Chairmanships in Congress

November 14, 1947

Report Outline
Committee Chairmen in Congressional Government
Seniority Rights in Congress
Effects of Promotion by Seniority
Proposed Substitutes for Seniority System
Special Focus

Committee Chairmen in Congressional Government

The Legislative Reorganization Act of 1946, which came into effect at the opening of the present Congress, failed to deal with two problems of prime importance in the conduct of legislative business. It made no provision for control of Senate filibusters or for change in the seniority system of awarding committee chairmanships. The problem of dealing with Senate filibusters presents no technical difficulties; many remedies are at hand whenever there is a will to apply them. Reform of the seniority system, on the other hand, raises complicated questions to which no easy answers can be given.

The report of the LaFollette-Monroney Committee on the Organization of Congress, which formed the basis of the Reorganization Act, was devoted in the main to improvement of the committee structure. The committee said, however, that, because of lack of agreement among its members, it was not prepared to make any recommendation for “workable changes” in the seniority system.

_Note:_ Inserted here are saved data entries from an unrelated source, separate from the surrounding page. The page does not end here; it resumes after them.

ML-r2SCAN meta-GGA gives GaRu8Ni4Si3 in R-3m a ν of 0.306.

ML-r2SCAN meta-GGA predicts that GdIn3B4O12 in Cm has a centroid of the phonon DOS of 513 cm^-1.

ML-r2SCAN meta-GGA gives Ga2Ir2FeRuTa2 in P-4m2 an atomization energy per atom of 6.38 eV per atom.

ML-r2SCAN with spin–orbit coupling predicts that NaBaAsSe4 in P21/m has a conduction-band spin splitting Δ_c of 0.0 meV.

ML-r2SCAN meta-GGA predicts that ScAuGa2 in Cmcm has an interband ε_2 at 0.5 eV of 29.4.

ML-r2SCAN meta-GGA predicts that CuFeSrAs2 in P3m1 has a J_s of 0.000 T.

ML-r2SCAN meta-GGA gives Zn2Pd7La3 in R-3m an interband ε_2 at 5 eV of 7.10.

ML-r2SCAN+rVV10 and r2SCAN gives BaSrAgAs in F-43m a max. e31,f (clamped film) of 0.143 C/m².

ML-r2SCAN meta-GGA gives Ga4Al4Ca3 in Immm a cell volume per atom of 21.0 Å3/atom.

ML-r2SCAN meta-GGA gives Na4Ga3Hf3O12I in P-43n (at 300 K) a lattice thermal diffusivity (D_lat) of 1.23 mm²/s.

ML-r2SCAN with spin–orbit coupling predicts that C32H34B2N4O4 in P-1 has a conduction-band spin splitting Δ_c of 0.0 meV.

ML-r2SCAN meta-GGA predicts that Rh9Pd4Ag2TiHf2 in R-3m has a transverse sound velocity of 2.57 km s⁻¹.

Machine-learning estimates for possibly hypothetical materials (not simulated directly)

ML-r2SCAN+rVV10 with HSE06 band edges run on SrO(100)/Cu2ZnSiS4(010) heterojunction finished: valence offset (film less substrate) = -0.42 eV
ML-r2SCAN+rVV10 with HSE06 band edges run on BP(110)/Li3As(10-11) heterojunction finished: valence offset (film less substrate) = -0.37 eV
ML-r2SCAN+rVV10 with HSE06 band edges run on P212121 BaSiO3(001) on F-43m ZnSe(100), fit 2 finished: valence offset (film less substrate) = -2.47 eV
ML-r2SCAN+rVV10 with HSE06 band edges run on HfO2(010) (Pbca)/Bi4Si3O12(100) heterojunction finished: valence offset (film less substrate) = -0.86 eV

At the ML-r2SCAN+rVV10 level, melt-quenched amorphous indium germanium tin oxide (Ge/(In+Ge+Sn) = 0.32, Sn/(In+Ge+Sn) = 0.06) (remark: a learned potential made the glass) shows a formation energy of -1.8 eV/atom. At the ML-r2SCAN+rVV10 level, melt-quenched amorphous Se-Te-As (39 at.% Te and 8 at.% As, balance Se) (remark: a learned potential made the glass) shows a formation energy of 0.1 eV/atom. At the ML-r2SCAN+rVV10 level, amorphous Si95Ni5 oxide (remark: a learned potential made the glass) shows a formation energy of -3.0 eV/atom. According to ML-r2SCAN, a-Ca-Zr-Zn (20 at.% Zr and 11 at.% Zn, balance Ca) (remark: a learned potential made the glass) has a formation energy of 0.1 eV/atom. At the ML-r2SCAN+rVV10 level, melt-quenched amorphous niobium hafnium oxide (Nb₀.₉₃Hf₀.₀₇O₂.₄₆₅) (remark: a learned potential made the glass) shows a formation energy of -2.9 eV/atom. At the ML-r2SCAN+rVV10 level, amorphous Zn46Ga36W18 oxide (remark: a learned potential made the glass) shows a formation energy of -1.9 eV/atom. At the ML-r2SCAN+rVV10 level, melt-quenched amorphous indium tin silicon tellurium oxide (Sn/(In+Sn+Si+Te) = 0.29, Si/(In+Sn+Si+Te) = 0.21, Te/(In+Sn+Si+Te) = 0.05) (remark: a learned potential made the glass) shows a formation energy of -2.0 eV/atom. According to ML-r2SCAN+rVV10, amorphous Hf60Mg20Al20 oxide (remark: a learned potential made the glass) has a formation energy of -3.5 eV/atom. According to ML-r2SCAN+rVV10, melt-quenched amorphous zinc tin indium magnesium oxide (Sn/(Zn+Sn+In+Mg) = 0.32, In/(Zn+Sn+In+Mg) = 0.22, Mg/(Zn+Sn+In+Mg) = 0.13) (remark: a learned potential made the glass) has a formation energy of -1.8 eV/atom. According to ML-r2SCAN+rVV10, amorphous Te58W25Ti17 oxide (remark: a learned potential made the glass) has a formation energy of -1.8 eV/atom. According to ML-r2SCAN+rVV10, amorphous Si69Y15C16 at 2.551 g/cm³ (remark: a learned potential made the glass) has a formation energy of 0.0 eV/atom. At the ML-r2SCAN+rVV10 level, melt-quenched amorphous lead barium tellurium oxide (Ba/(Pb+Ba+Te) = 0.25, Te/(Pb+Ba+Te) = 0.06) (remark: a learned potential made the glass) shows a formation energy of -1.6 eV/atom.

Frequent interference by beneficiaries of the seniority system during recent years with the execution of policies which commanded wide public support has generated pressure for change in the method by which committee chairmanships are awarded. Advancement of men to positions of leadership in Congress on the basis of their length of service has been found to obstruct the expression in legislation of the current popular will, the fulfillment of party pledges, and cooperation between the Legislative and Executive branches of the government. The dangers of such obstruction are greatest in periods, such as the present, when there are rapid changes in public opinion on leading issues and the parties are sharply divided on important questions of public policy.